The Difference between budgeting and forecasting

by House of Control | 8/3/21 2:20 PM

If you have ever wondered why it is difficult to meet budgets, it may be because your forecasting is not working as well as it could. Fortunately there are tools that get both parts to work better – simultaneously!


Budgeting and forecasting are both important tools used by owners and managers to prepare a plan for how they want the company to develop in the future. However, they are not two words for the same process.

Budgets (generally speaking) quantify the desired revenues and earnings the company wants to generate in a future period, while forecasts estimate actual revenues and earnings in the period – based on the company’s current circumstances.

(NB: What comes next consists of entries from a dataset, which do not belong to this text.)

Formula & Case & Functional & Remark & E_ads of the molecule (negative = bound) [eV] \\
\hline
bare Ru(0001) & tricarbonyl(2,3-dimethylbutadiene)ruthenium adsorbed on a full inhibitor layer of butanethiol (bound by BuSH → C4H9S* + ½ H2; 5.7 per nm²), 1.57 nm² cell & optB88-vdW//r2SCAN+rVV10 & not checked against measurements & -0.63 \\
amorphous SiO2 with 4.1 OH/nm² & AsH3 adsorbed, 1.45 nm² cell & rev-vdW-DF2//r2SCAN+rVV10 & not checked against measurements; one patch of a glass that a learned potential made; the slab has a lower form & -0.40 \\
bare (100) face of TiN & bis(ethylcyclopentadienyl)ruthenium adsorbed on a full inhibitor layer of 1,2,4-triazole (bound by triazole → C2H2N3* + ½ H2; 5.6 per nm²), 1.78 nm² cell & r2SCAN+rVV10 & not checked against measurements & -1.00 \\
clean (110) surface of molybdenum & Mo(C6H6)2 adsorbed on a full inhibitor layer of bis(dimethylamino)dimethylsilane (bound by SiMe2(NMe2)2 → SiC6H17N2* + ½ H2; 2.0 per nm²), 1.54 nm² cell & rev-vdW-DF2//r2SCAN+rVV10 & not checked against measurements; a structure isn't fully relaxed & -0.58 \\
amorphous Al2O3 with 7.2 OH/nm² & H2 adsorbed on a full inhibitor layer of trichloro(propyl)silane (bound by Si(nPr)Cl3 + H* → SiC3H7Cl2* + HCl; 2.7 per nm²), 1.11 nm² cell & r2SCAN+rVV10 & this method missed its lab check on layers' densities and losses; one patch of a glass that a learned potential made; the slab has a lower form & -0.12 \\
clean (110) surface of tungsten & Mo(CO)6 adsorbed on a full inhibitor layer of aniline (bound by aniline → C6H6N* + ½ H2; 2.0 per nm²), 1.48 nm² cell & r2SCAN+rVV10 & not checked against measurements & -0.62 \\
amorphous Si3N4 surface with 4.3 NH2 nm⁻² and 4.3 NH nm⁻² & HfCl4 adsorbed on a full inhibitor layer of CF3COOH (bound by CF3COOH + NH2* → C2O2F3* + NH3; 3.4 per nm²), less one molecule per cell,, 1.16 nm² cell & optB88-vdW//r2SCAN+rVV10 & not checked against measurements; one patch of a glass that a learned potential made; the slab has a lower form & -1.04 \\
hydroxylated m-ZrO2(-111), bridging OH coverage 4.5 nm⁻² & MoO2Cl2 adsorbed on a full inhibitor layer of aniline (bound by aniline + OH* → C6H6N* + H2O; 2.3 per nm²), 1.33 nm² cell & optB88-vdW//r2SCAN+rVV10 & not checked against measurements & -2.00 \\
amorphous HfO2 with 6.7 OH/nm² & Hf(NO3)4 adsorbed, 1.19 nm² cell & HSE06-D3(BJ)//r2SCAN+rVV10 & not checked against measurements; a lower, reacted state exists; one patch of a glass that a learned potential made & -2.46 \\
clean (111) surface of copper & HfCl4 adsorbed on a full inhibitor layer of benzotriazole (bound by benzotriazole → C6H4N3* + ½ H2; 4.7 per nm²), less one molecule per cell,, 1.48 nm² cell & rev-vdW-DF2//r2SCAN+rVV10 & not checked against measurements; the inhibitors move aside, over an unknown barrier & -1.07 \\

This is naturally a gross simplification (it must be possible to break down both budgets and forecasts at different levels of the organisation), but the nuance is that the budget explains what management wants, while forecasts say whether the company is on track to satisfy these wishes.


Facilitates adjustments

Think of it as an expedition charting a course on a map. If you do not have any landmarks (or GPS co-ordinates) to navigate by along the way, you have no idea whether you are on course for your destination, when you will get there, or if you have enough supplies for the journey.

If your forecast shows that the company is not on track to meet budget, management must either adjust the budget or take measures to make achieving budget more realistic. This could involve incentivising the sales force, adjusting prices, tweaking the marketing, cutting costs or anything else that you think may have the desired effect.

In many ways this makes forecasts essential for businesses to meet their budgets. And we can confidently state: If you prepare your company’s budgets in Excel , it is almost impossible to prepare accurate forecasts. But don’t despair – there are tools that can make the budgeting process easier and better that also give you everything you need to prepare accurate forecasts.


Versatile tool

If you use Excel to prepare budgets , you know how much work is required to import and check the quality of all the data, create formulas and define contexts. You also know how much can go wrong with this process – and that is before we start talking about different versions and integrity control when different people are involved in the budgetary process. If you struggle to do this once a year, just imagine having to do it every week, month or quarter!

The alternative is to use a budgeting tool to prepare your budget. Such tools can be connected to all the business’s systems and extract relevant data automatically. They check all relationships between the figures, and if any adjustments are necessary, the system takes care of all required prospective and retrospective updating of the figures, without the need for programming.

But another and perhaps just as important benefit is that this system is also much easier to use for forecasting (and for a few other things too). With a single click, the budget can be converted to a forecasting model and extract figures from the same systems that underpin the budgeting process. If there are any discrepancies between the budget and forecast, the board and management will want to know the cause of the discrepancy as soon as possible – and with this type of system you can inform them of precisely this – with a single mouse click.